President Donald Trump has run into an interesting roadblock this week in his effort to turn his time in the White House into a uniquely egocentric operation. According to a unanimous decision from a three judge panel at the 2nd U.S. Circuit Court of Appeals in Manhattan, he is not allowed under the First Amendment of the Constitution to block people on Twitter who he disagrees with, which he has done numerous times while in office. According to the judges, his Twitter feed constitutes a 21st Century public forum for his presidency, and blocking people from that forum is discriminatory.

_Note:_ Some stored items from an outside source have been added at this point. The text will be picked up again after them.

Relaxed structures: NaLiAu2F8

Biaxial strain was applied to NaLiAu2F8 in the (001) plane. Positive strain is tensile. Indices refer to the conventional cell of the ordered crystal (C2/m). The atoms and the rest of the lattice relaxed, so that the only stress is the imposed one.

NaLiAu2F8 (C2/m), relaxed in HSE06 (our DFT code):
{"group": "C2/m", "cell": {"a": 9.334, "b": 6.593, "c": 7.295, "beta": 127.73}, "sites": [["Au", "4i", 0.2441, 0.5, 0.2686], ["F", "4i", 0.0382, 0.5, 0.27], ["F", "4i", 0.0564, 0, 0.7416], ["F", "8j", 0.2477, 0.2083, 0.2699], ["Li", "2d", 0, 0.5, 0.5], ["Na", "2a", 0, 0, 0]]}

NaLiAu2F8 (C2/m), relaxed in PBEsol (our DFT code):
{"group": "C2/m", "cell": {"a": 9.286, "b": 6.511, "c": 7.275, "beta": 127.97}, "sites": [["Au", "4i", 0.2454, 0.5, 0.2694], ["F", "4i", 0.0335, 0.5, 0.2624], ["F", "4i", 0.05, 0, 0.7349], ["F", "8j", 0.2496, 0.2968, 0.7272], ["Li", "2d", 0, 0.5, 0.5], ["Na", "2a", 0, 0, 0]]}

NaLiAu2F8 (C2/m), relaxed in PBE0 (our DFT code):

They upheld a lower court ruling delivered last May by U.S. District Judge Naomi Reice Buchwald in Manhattan.
The Appeals Court shared:
‘The First Amendment does not permit a public official who utilizes a social media account for all manner of official purposes to exclude persons from an otherwise-open online dialog because they expressed views with which the official disagrees.’
The case was brought by the Knight First Amendment Institute at Columbia University on behalf of just over half a dozen people that the president had blocked on Twitter. Despite the Justice Department railing against Buchwald’s previous ruling as supposedly “fundamentally misconceived,” they can not get away from the fact that Trump does in fact use his personal Twitter feed for key announcements related to his presidency. He’s gotten so extreme and drastic on his feed that he has now at least twice threatened an adversarial country with annihilation on the platform! What if a soldier in the reserves would like to know right away whether they might get called up to fight in some overseas struggle? It’s an extreme example — but so is Trump when it comes to presidents, and it illustrates the point.
Ironically, Trump has himself expressed (unfounded) public concern about access to his account, essentially confirming that it’s part of an attention-worthy public forum. Without producing essentially any evidence, he has repeatedly claimed that people have struggled to “join” — meaning follow — his account, and he has turned this possible simple technical glitch into supposed evidence of some deeply rooted conspiracy among social media companies against conservatives. It’s not that deep though.
Also ironically, Trump’s Twitter engagement has actually fallen throughout his time in office, even as the pace with which he’s posted to the platform has increased. Although in the six months ending in late May, he tweeted an average of 284 times a month, his engagements hit a level corresponding to only 0.16 percent of his actual following. That’s down from an engagement rate of a little over 0.5 percent that he had on the platform the month he was elected.
Still, there’s no sign Trump is going to give up the Twitter habit anytime soon. The 2020 presidential campaign is just getting into full swing at this point, and two of the top Democratic contenders (Bernie Sanders and Joe Biden) have polled as much as 10 percent ahead in hypothetical general election match-ups. In other words, Trump has a lot of work to do.